Since we spoke last weekend about the fact that, while in this life, God deals with us mercifully rather than justly, it is fitting that this Sunday’s gospel also deals with the apparent “injustice” of God’s goodness and mercy.
The well-known parable of the landowner and the late-comer laborers does strike us as unjust. Workers who labored for an hour get paid as much as those who labored all day? We would rightly be indignant if this were to happen in the workplace. Unfortunately, we all-too-often think about our spiritual lives in an earthly way, as if our growth in holiness is a fair exchange between me and God: I do such and such a good deed, so God should repay/reward/forgive me. This is exactly the mentality from which the Lord is trying to remove us. As we said last Sunday, God’s goodness toward us is utterly and totally unmerited and gratuitous. It is not repayment for anything we are or do, it is not on account of God’s recognition of our goodness. God’s love makes us good.
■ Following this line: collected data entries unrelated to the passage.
Calculated properties

tetragonal La2Ni3MnSi4 (No. 115); LDA; density of states within about 0.2 eV of the Fermi level: 0.651 states/eV per atom; spin polarisation near the Fermi level: 7.87 %; largest spin moment on one atom: 2.254 μB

When a S dopant on a vanadium site in orthorhombic V<sub>2</sub>Bi<sub>24</sub>O<sub>41</sub> [P222, #16] is calculated with the study of a defect (r2SCAN, against HSE06's band edges), the defect formation energy at mid-gap under the most favorable growth conditions is -0.34 eV.

We ran the study of a defect (r2SCAN, against HSE06's band edges) on interstitial P in Cu4Sn7S16 [R3m] and found that its defect formation energy at mid-gap under the most favorable growth conditions is 2.56 eV and its formation energy of the interstitial with the Fermi level at midgap, referenced to the pure element is 2.45 eV.

When an O interstitial defect in triclinic Sb<sub>16</sub>Se<sub>21</sub>S<sub>3</sub> [P-1, #2] is calculated with the study of a defect (r2SCAN+rVV10, against HSE06's band edges), the defect formation energy at mid-gap under the most favorable growth conditions is 0.78 eV and the formation energy of the interstitial with the Fermi level at midgap, referenced to the pure element is -1.22 eV.

We ran the study of a defect (r2SCAN, against HSE06's band edges, with one trapped carrier's self-interaction removed) on a Na dopant on a Zn site in zinc silicate phase IV and found that its defect formation energy at mid-gap under the most favorable growth conditions is 1.24 eV.

When a vanadium dopant on an In site in orthorhombic In<sub>2</sub>BaSe<sub>4</sub> [Fddd, #70] is calculated with the study of a defect (r2SCAN+rVV10, against HSE06's band edges), the defect formation energy at mid-gap under the most favorable growth conditions is 0.63 eV.

We ran the study of a defect (r2SCAN+rVV10, against HSE06's band edges) on a Ca dopant on a Sb site in monoclinic BiSb<sub>7</sub>Te<sub>12</sub> [C2/m, #12] and found that its defect formation energy at mid-gap under the most favorable growth conditions is 0.13 eV.

When interstitial Fe in hexagonal La2O3 [P-3m1] is calculated with the study of a defect (r2SCAN, against HSE06's band edges), the defect formation energy at mid-gap under the most favorable growth conditions is 2.92 eV and the formation energy of the interstitial with the Fermi level at midgap, referenced to the pure element is 2.92 eV.

We ran the study of a defect (r2SCAN+rVV10, against HSE06's band edges) on a Cu interstitial defect in triclinic In<sub>2</sub>TeS<sub>5</sub> [P1, #1] and found that its defect formation energy at mid-gap under the most favorable growth conditions is 0.20 eV and its formation energy of the interstitial with the Fermi level at midgap, referenced to the pure element is -0.61 eV.

When interstitial C in WSe2 [P63/mmc] is calculated with the study of a defect (r2SCAN+rVV10, against HSE06's band edges), the defect formation energy at mid-gap under the most favorable growth conditions is 3.50 eV and the formation energy of the interstitial with the Fermi level at midgap, referenced to the pure element is 3.50 eV.

When an O interstitial defect in tetragonal GaInCuAgTe<sub>4</sub> [I-4, #82] is calculated with the study of a defect (r2SCAN+rVV10, against HSE06's band edges), the defect formation energy at mid-gap under the most favorable growth conditions is 2.06 eV and the formation energy of the interstitial with the Fermi level at midgap, referenced to the pure element is -0.77 eV.

When a Be interstitial defect in ferroelectric barium monoaluminate is calculated with the study of a defect (r2SCAN, against HSE06's band edges), the defect formation energy at mid-gap under the most favorable growth conditions is -0.98 eV and the formation energy of the interstitial with the Fermi level at midgap, referenced to the pure element is -1.33 eV.

When a H interstitial defect in tetragonal ZnCu<sub>2</sub>GeTe<sub>4</sub> [I-4, #82] is calculated with the study of a defect (r2SCAN, against HSE06's band edges), the defect formation energy at mid-gap under the most favorable growth conditions is 1.73 eV.

When a Mg interstitial defect in monoclinic Ca<sub>3</sub>Si<sub>2</sub>O<sub>7</sub> (tricalcium disilicate) [P2<sub>1</sub>/c, #14] is calculated with the study of a defect (r2SCAN, against HSE06's band edges), the defect formation energy at mid-gap under the most favorable growth conditions is 1.00 eV and the formation energy of the interstitial with the Fermi level at midgap, referenced to the pure element is -0.41 eV.

When a B dopant on a Si site in forsterite (magnesium orthosilicate) [Pnma, #62] is calculated with the study of a defect (r2SCAN, against HSE06's band edges, with one trapped carrier's self-interaction removed), the defect formation energy at mid-gap under the most favorable growth conditions is 0.45 eV.

We ran the study of a defect (r2SCAN, against HSE06's band edges, with one trapped carrier's self-interaction removed) on interstitial F in β-Y2Si2O7 [C2/m] and found that its defect formation energy at mid-gap under the most favorable growth conditions is 0.40 eV and its fluorine interstitial defect formation energy relative to the pure element, with the Fermi level at midgap is -2.85 eV.

When a Na interstitial defect in tetragonal GeSi<sub>3</sub> [P-4m2, #115] is calculated with the study of a defect (r2SCAN, against HSE06's band edges), the defect formation energy at mid-gap under the most favorable growth conditions is 1.69 eV and the formation energy of the interstitial with the Fermi level at midgap, referenced to the pure element is 1.26 eV.

When a Ca dopant on a Sc site in rhombohedral InScSe<sub>2</sub> [R-3m, #166] is calculated with the study of a defect (r2SCAN+rVV10, against HSE06's band edges), the defect formation energy at mid-gap under the most favorable growth conditions is 0.01 eV.

We ran the study of a defect (r2SCAN+rVV10, against HSE06's band edges) on Co on Ga's site in AgGaTeS [Cc] and found that its defect formation energy at mid-gap under the most favorable growth conditions is 0.50 eV.

We ran the study of a defect (r2SCAN, against HSE06's band edges) on an As interstitial defect in monoclinic ZrSi<sub>2</sub>O<sub>6</sub> [C2/c, #15] and found that its defect formation energy at mid-gap under the most favorable growth conditions is 3.75 eV and its formation energy of the interstitial with the Fermi level at midgap, referenced to the pure element is 3.75 eV.

When Zr on Bi's site in BiCoC3O3 [I41/amd] is calculated with the study of a defect (r2SCAN+rVV10, against HSE06's band edges), the defect formation energy at mid-gap under the most favorable growth conditions is 6.48 eV.

We ran the study of a defect (r2SCAN+rVV10, against HSE06's band edges) on a Li dopant on a Zn site in tetragonal Zn<sub>2</sub>TeSe [P-4m2, #115] and found that its defect formation energy at mid-gap under the most favorable growth conditions is 0.05 eV.

We ran the study of a defect (r2SCAN, against HSE06's band edges) on a Ga dopant on a Si site in monoclinic Cu<sub>2</sub>SiS<sub>3</sub> and found that its defect formation energy at mid-gap under the most favorable growth conditions is -0.02 eV.

When interstitial F in Ag2In2Te3Se [C2] is calculated with the study of a defect (r2SCAN+rVV10, against HSE06's band edges), the defect formation energy at mid-gap under the most favorable growth conditions is 0.62 eV and the formation energy of the interstitial with the Fermi level at midgap, referenced to the pure element is -2.76 eV.

We ran the study of a defect (r2SCAN, against HSE06's band edges) on a Zn interstitial defect in orthorhombic perovskite lanthanum gallate and found that its defect formation energy at mid-gap under the most favorable growth conditions is 4.18 eV and its formation energy of the interstitial with the Fermi level at midgap, referenced to the pure element is 4.18 eV.

When As on Se's site in HgZn3Se4 [Pmn21] is calculated with the study of a defect (r2SCAN+rVV10, against HSE06's band edges, with one trapped carrier's self-interaction removed), the defect formation energy at mid-gap under the most favorable growth conditions is 1.12 eV.

When interstitial O in stannite Cu2ZnSiTe4 [I-42m] is calculated with the study of a defect (r2SCAN+rVV10, against HSE06's band edges), the defect formation energy at mid-gap under the most favorable growth conditions is 3.40 eV and the formation energy of the interstitial with the Fermi level at midgap, referenced to the pure element is -1.18 eV.

We ran the study of a defect (r2SCAN, against HSE06's band edges) on a H interstitial defect in trigonal BaLi<sub>2</sub>Se<sub>2</sub> [P-3m1, #164] and found that its defect formation energy at mid-gap under the most favorable growth conditions is 1.82 eV.

We ran the study of a defect (r2SCAN, against HSE06's band edges) on a P dopant on a S site in orthorhombic Hg<sub>2</sub>AgBS<sub>4</sub> [Pmn2<sub>1</sub>, #31] and found that its defect formation energy at mid-gap under the most favorable growth conditions is 1.18 eV and its mid-gap defect formation energy minimised over sites and allowed chemical potentials is 1.18 eV.

We ran the study of a defect (r2SCAN+rVV10, against HSE06's band edges) on interstitial Cd in Bi4Te3Se3 [R3m] and found that its defect formation energy at mid-gap under the most favorable growth conditions is 0.28 eV and its formation energy of the interstitial with the Fermi level at midgap, referenced to the pure element is -0.44 eV.

We ran the study of a defect (r2SCAN+rVV10, against HSE06's band edges, with one trapped carrier's self-interaction removed) on a H interstitial defect in monoclinic Ag<sub>2</sub>TlNa<sub>3</sub>O<sub>6</sub> [C2/m, #12] and found that its defect formation energy at mid-gap under the most favorable growth conditions is 0.35 eV.

We ran the study of a defect (r2SCAN+rVV10, against HSE06's band edges) on a Mg dopant on a Sb site in rhombohedral Sb<sub>2</sub>Se<sub>2</sub>S [R-3m, #166] and found that its defect formation energy at mid-gap under the most favorable growth conditions is -0.12 eV.

When an In dopant on a Sn site in orthorhombic SnAl<sub>4</sub>O<sub>7</sub> [Pmn2<sub>1</sub>, #31] is calculated with the study of a defect (r2SCAN, against HSE06's band edges), the defect formation energy at mid-gap under the most favorable growth conditions is 1.14 eV.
Computed values

r²SCAN run on CaTiSb2 (space group R3m), (11-20) surface, 6.0 Å film finished: electron affinity χ = 3.34 eV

| compound | symmetry | theory | result |
|---|---|---|---|
| RbNaCoBr4 | P21/m | r²SCAN+U+rVV10 | avg. spin mag. moment per Co (own + induced) 3 μ_B |
| monoclinic C8H5CoKO5 | C2/c, No. 15 | r²SCAN+rVV10 | closest H–O contact distance 0.96 Å; closest H–C contact distance 1.08 Å; closest C–O contact distance 1.26 Å; C–C nearest-neighbor distance 1.39 Å; closest Co–O contact distance 1.96 Å; closest K–O contact distance 2.64 Å |
| rhombohedral AcAmN2 | R-3m, No. 166 | DFT (r2SCAN) | μ_Ac 0.05 μ_B; μ_Am 5.58 μ_B; μ_N -0.26 μ_B |
| EuGe2O5 | C2/c | DFT (r2SCAN) | volume per atom 12 Å³ per atom |
| monoclinic RbSrTiCl6 | Cc, No. 9 | r²SCAN+U+rVV10 | average net Bader charge per Rb atom 0.87 e; average net Bader charge per Sr atom 1.66 e; average net Bader charge per Ti atom 1.92 e; average net Bader charge per Cl atom -0.74 e |
| Sc2RuPdC | P4/mmm | DFT (r2SCAN) | DOS at the Fermi level 0.48 per eV per atom |
| monoclinic AgInGa4 | C2/m, No. 12 | DFT (r2SCAN) | electron occupation of the 4s subshell per gallium atom 1.2; EF-referenced center of mass of the occupied Ga 4s partial DOS -5.84 eV; electron occupation of the 4p subshell per gallium atom 2.0; EF-referenced center of mass of the occupied Ga 4p partial DOS -4.05 eV |
| monoclinic RbAgBaI4 | P2_1/m, No. 11 | r²SCAN+rVV10 | avg. Bader vol. (Rb) 30.7 Å3; avg. Bader vol. (Ag) 23.9 Å3; avg. Bader vol. (Ba) 29.4 Å3; avg. Bader vol. (I) 52.0 Å3 |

Once we recognize that God’s mercy and goodness are showered upon both the good and the bad; both the lifelong disciple of Christ and the most recent convert from a terribly sinful life; both my friend and my enemy – then and only then do we truly rejoice in God’s goodness and love. It is only then that we can rejoice not only at my own blessings and forgiveness but also rejoice in the blessings and forgiveness showered upon everyone else, rather than become resentful or bitter at someone else’s progress. Indeed, this is a preparation for heaven, wherein every saint will rejoice at the glory of every other saint.